TASK:
Answer these questions on the forum thread about optimizing adblock-lean:
1. Which blocklist part does Wizballs name as the largest, and how many lines does it have?
2. How many seconds did the step take when that part was listed last?
3. According to Lynx, by what did the script on the main thread divide the lines into different files?

PASSAGE PROVIDED:
# # #

Optimization of adblock-lean

antonk · July 11, 2024, 12:00pm

That sure sounds like a great idea, but doing this in a shell script is way above my paygrade

Wizballs · July 11, 2024, 12:36pm

I think part of the allure of parallel processing is solving the problem itself

Something important to consider is the order of blocklist processing. Having the blocklist files download in order from biggest to smallest gives gives the fastest sort -u speed (essentially processed in the same order). Only guessing, but it probably has less sorting to do.

times for: "Performing dnsmasq --test on the blocklist file parts and sorting and merging the blocklist lines into a single blocklist file":

17 seconds with my largest blocklist part first (Hagezi tif, 750k lines)
20 seconds with hagezi tif listed last

Lynx · July 11, 2024, 1:03pm

That reminds me of the script on the main thread that first downloaded and sorted the files and lines into different files in dependence upon the starting letters and then passed those on for further processing. So that way the files are even size rather than say two big and ten small files.

# # #

GIVEN RECORDS:

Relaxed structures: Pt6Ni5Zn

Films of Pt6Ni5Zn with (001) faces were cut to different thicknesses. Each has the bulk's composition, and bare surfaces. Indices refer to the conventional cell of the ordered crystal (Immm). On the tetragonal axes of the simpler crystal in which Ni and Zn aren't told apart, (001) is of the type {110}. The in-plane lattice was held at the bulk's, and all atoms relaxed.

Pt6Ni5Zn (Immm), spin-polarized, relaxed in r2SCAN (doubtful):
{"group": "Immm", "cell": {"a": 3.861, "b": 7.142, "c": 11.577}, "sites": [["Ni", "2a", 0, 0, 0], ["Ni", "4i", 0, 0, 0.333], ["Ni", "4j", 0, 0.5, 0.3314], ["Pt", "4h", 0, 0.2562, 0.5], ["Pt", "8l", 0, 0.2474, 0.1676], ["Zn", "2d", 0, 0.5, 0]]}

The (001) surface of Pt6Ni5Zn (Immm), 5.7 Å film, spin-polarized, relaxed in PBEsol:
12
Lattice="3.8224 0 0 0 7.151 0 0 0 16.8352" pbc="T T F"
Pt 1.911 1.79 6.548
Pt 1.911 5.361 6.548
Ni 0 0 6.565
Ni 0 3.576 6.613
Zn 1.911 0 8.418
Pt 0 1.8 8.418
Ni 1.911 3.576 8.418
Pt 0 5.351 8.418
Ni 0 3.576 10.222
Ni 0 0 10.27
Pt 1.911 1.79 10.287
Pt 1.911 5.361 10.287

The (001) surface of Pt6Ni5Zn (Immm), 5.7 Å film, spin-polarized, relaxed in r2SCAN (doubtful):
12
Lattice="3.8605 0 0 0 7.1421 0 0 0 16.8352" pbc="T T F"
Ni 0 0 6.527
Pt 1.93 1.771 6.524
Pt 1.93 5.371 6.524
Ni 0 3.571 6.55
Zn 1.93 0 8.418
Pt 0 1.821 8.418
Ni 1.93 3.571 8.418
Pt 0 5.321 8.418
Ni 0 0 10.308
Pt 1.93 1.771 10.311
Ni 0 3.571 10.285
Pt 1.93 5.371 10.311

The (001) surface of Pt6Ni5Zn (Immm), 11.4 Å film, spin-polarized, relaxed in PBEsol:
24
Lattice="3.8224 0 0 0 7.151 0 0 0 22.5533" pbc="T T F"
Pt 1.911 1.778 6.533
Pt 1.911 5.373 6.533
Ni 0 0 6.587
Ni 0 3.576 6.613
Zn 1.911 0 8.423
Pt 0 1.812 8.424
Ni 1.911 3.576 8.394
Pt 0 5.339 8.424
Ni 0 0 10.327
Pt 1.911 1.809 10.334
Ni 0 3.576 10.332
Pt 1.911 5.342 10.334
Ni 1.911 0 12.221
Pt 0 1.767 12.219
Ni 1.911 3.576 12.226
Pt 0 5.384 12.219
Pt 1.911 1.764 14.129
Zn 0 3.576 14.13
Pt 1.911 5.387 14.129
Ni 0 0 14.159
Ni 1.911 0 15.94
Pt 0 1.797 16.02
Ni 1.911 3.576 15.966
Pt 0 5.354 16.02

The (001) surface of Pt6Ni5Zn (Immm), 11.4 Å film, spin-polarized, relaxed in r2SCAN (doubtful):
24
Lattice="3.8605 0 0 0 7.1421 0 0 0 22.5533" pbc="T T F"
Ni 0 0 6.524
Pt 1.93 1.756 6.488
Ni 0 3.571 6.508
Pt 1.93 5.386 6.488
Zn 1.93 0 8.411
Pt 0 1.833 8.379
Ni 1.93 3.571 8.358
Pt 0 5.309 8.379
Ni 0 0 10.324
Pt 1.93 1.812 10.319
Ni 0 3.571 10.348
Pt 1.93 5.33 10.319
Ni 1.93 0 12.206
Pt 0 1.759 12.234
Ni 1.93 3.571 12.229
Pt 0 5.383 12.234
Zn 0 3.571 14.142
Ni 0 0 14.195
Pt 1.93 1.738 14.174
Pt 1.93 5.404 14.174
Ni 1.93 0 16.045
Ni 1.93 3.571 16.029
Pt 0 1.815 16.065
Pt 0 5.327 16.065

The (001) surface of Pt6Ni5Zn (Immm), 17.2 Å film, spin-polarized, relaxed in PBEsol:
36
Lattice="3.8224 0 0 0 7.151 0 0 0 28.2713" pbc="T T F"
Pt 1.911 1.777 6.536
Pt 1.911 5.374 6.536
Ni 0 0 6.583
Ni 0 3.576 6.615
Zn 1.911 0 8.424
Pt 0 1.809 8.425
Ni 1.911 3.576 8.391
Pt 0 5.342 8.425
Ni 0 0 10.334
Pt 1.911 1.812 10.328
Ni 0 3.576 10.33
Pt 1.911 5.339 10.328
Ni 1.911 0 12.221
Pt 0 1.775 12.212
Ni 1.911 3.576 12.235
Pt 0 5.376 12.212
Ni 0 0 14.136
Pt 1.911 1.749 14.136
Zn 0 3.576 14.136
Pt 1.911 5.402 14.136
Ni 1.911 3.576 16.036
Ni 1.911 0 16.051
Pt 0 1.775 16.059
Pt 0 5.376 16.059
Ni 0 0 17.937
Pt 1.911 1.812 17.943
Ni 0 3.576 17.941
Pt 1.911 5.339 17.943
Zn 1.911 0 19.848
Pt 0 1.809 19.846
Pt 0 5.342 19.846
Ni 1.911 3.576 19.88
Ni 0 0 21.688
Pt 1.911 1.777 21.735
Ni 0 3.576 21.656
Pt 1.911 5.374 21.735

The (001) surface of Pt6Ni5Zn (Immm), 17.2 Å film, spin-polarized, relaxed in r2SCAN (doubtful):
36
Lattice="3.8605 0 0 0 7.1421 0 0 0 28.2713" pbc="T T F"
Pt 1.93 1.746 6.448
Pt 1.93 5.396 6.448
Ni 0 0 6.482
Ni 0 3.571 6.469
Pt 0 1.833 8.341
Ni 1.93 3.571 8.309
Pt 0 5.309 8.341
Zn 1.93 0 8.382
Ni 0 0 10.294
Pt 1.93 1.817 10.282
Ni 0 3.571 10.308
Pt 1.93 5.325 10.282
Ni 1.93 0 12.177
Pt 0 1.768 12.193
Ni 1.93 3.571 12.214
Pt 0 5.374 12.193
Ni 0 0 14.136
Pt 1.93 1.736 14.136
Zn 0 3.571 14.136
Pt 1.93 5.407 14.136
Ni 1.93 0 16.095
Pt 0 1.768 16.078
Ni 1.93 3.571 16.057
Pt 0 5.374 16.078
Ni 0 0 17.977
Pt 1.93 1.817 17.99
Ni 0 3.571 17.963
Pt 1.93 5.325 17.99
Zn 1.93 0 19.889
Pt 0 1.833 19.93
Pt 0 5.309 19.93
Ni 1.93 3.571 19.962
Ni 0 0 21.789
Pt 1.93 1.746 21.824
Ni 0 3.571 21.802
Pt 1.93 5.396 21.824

# # #

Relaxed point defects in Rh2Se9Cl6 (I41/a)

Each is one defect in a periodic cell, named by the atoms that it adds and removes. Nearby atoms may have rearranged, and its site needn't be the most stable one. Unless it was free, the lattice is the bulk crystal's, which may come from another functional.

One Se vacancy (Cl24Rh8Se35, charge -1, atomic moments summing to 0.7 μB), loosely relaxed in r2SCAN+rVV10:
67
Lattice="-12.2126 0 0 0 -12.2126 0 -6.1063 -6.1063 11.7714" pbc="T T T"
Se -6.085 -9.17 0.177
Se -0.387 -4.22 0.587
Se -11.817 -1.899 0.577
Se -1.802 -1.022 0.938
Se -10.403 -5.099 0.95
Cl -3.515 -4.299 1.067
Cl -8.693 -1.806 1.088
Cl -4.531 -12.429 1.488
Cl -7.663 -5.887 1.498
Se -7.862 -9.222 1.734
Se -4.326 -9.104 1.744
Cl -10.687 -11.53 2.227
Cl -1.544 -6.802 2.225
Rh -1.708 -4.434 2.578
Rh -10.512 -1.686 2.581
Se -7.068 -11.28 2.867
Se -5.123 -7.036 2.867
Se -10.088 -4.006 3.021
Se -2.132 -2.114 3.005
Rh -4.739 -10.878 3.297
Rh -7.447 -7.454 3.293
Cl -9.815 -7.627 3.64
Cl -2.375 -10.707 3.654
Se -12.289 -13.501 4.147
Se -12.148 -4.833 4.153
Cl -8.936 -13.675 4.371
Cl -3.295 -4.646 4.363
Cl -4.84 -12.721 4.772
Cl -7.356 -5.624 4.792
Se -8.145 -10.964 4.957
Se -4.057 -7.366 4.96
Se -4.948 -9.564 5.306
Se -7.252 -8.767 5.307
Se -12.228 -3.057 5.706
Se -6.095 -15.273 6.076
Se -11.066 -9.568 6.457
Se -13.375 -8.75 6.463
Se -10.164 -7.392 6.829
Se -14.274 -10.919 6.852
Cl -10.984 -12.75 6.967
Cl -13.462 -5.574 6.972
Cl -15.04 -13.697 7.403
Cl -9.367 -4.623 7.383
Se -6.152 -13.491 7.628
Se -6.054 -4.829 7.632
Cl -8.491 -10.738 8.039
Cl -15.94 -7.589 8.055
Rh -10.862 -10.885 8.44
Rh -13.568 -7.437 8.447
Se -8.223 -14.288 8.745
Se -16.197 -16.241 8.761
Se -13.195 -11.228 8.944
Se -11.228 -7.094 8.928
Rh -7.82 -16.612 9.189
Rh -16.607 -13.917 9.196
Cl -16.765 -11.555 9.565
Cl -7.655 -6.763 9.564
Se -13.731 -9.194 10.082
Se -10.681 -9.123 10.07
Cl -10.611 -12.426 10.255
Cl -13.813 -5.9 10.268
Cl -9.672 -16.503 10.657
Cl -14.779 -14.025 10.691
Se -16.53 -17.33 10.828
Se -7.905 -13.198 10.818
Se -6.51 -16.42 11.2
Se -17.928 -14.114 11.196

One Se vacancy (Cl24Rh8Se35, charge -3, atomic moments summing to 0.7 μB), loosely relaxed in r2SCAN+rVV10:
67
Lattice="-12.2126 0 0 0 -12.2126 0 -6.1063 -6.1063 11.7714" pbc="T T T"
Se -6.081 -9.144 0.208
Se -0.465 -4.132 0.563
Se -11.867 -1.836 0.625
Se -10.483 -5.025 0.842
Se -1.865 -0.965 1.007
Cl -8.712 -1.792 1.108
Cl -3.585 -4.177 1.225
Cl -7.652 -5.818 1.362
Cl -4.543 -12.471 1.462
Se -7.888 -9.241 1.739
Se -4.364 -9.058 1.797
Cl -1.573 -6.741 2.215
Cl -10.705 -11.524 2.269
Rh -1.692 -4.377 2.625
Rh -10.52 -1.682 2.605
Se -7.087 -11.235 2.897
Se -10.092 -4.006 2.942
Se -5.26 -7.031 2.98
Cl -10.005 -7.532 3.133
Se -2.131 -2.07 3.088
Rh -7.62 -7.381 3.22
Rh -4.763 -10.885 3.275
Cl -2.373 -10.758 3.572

# # #

SOLUTION TO THE EXERCISE:
1. Hagezi tif, with 750k lines.
2. 20 seconds.
3. By their starting letters.